[EXERCISE]:
Use the biographical profile of Helen Rickerby to answer these questions.
1. What is the provisional title of the poetry collection she is working on?
2. Which diploma did she complete in 2000, and at which institution?
3. For how many years did she work at Te Ara, the Encyclopedia of New Zealand?

[GIVEN PASSAGE]:
Helen Rickerby is a writer, editor and publisher. She has had four collections of her poetry published, most recently Cinema (Mākaro Press, 2014), and her work has appeared in numerous journals and anthologies, including Essential New Zealand Poems: Facing the Empty Page (Godwit, 2012). Rickerby is co-founder and managing editor of literary journal JAAM, and managing editor of Seraph Press, which has become an increasingly significant publisher of high quality New Zealand poetry. She is currently working on her latest collection of poetry, provisionally titled How to Live, and is involved in organising the inaugural Ruapehu Writers Festival.
ABOUT THE AUTHOR
RICKERBY, Helen (1974–) was born in the Hutt Valley, and now lives in Wellington. She has a BA in English literature and art history, and a Masters in English literature from Victoria University of Wellington. Her Masters thesis focused on fairytale intertextuality in the fiction of Margaret Atwood. In 2000, she completed the Diploma of Publishing at Whitireia Polytechnic and has worked mainly as an editor, including seven years at Te Ara, the Encyclopedia of New Zealand.

[GIVEN ENTRIES]:
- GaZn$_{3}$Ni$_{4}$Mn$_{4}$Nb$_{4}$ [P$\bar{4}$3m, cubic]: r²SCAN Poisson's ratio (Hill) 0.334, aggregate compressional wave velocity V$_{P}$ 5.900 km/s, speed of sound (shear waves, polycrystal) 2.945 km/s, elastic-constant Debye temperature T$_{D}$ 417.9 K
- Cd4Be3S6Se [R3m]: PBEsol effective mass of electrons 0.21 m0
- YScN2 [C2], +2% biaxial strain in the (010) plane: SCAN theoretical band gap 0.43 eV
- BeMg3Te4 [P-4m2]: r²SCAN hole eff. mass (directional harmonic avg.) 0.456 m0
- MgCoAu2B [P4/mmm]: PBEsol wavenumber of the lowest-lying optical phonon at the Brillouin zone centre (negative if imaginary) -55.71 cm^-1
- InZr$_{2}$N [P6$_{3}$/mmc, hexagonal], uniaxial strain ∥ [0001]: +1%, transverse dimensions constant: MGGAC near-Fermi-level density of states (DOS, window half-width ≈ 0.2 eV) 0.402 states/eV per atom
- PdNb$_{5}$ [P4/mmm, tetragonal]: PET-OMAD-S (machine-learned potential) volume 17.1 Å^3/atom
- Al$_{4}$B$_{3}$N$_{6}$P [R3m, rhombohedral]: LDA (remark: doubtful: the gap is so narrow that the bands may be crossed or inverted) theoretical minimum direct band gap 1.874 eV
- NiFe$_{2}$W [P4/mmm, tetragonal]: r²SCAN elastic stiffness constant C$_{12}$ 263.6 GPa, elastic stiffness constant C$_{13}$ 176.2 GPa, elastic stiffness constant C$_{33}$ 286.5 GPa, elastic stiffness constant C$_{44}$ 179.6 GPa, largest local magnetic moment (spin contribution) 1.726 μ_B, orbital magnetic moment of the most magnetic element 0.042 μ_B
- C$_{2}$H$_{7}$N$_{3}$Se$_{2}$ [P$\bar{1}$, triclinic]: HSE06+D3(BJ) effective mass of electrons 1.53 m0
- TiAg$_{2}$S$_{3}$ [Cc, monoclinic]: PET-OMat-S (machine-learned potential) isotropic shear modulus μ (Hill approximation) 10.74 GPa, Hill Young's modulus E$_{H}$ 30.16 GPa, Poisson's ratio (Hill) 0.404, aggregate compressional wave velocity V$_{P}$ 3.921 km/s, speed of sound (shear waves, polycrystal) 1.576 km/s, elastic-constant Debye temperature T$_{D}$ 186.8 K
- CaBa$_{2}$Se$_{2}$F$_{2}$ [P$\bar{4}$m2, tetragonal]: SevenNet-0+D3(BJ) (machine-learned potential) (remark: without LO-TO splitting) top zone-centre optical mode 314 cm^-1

[ANSWER TO THE EXERCISE]:
1. How to Live
2. The Diploma of Publishing, at Whitireia Polytechnic
3. Seven years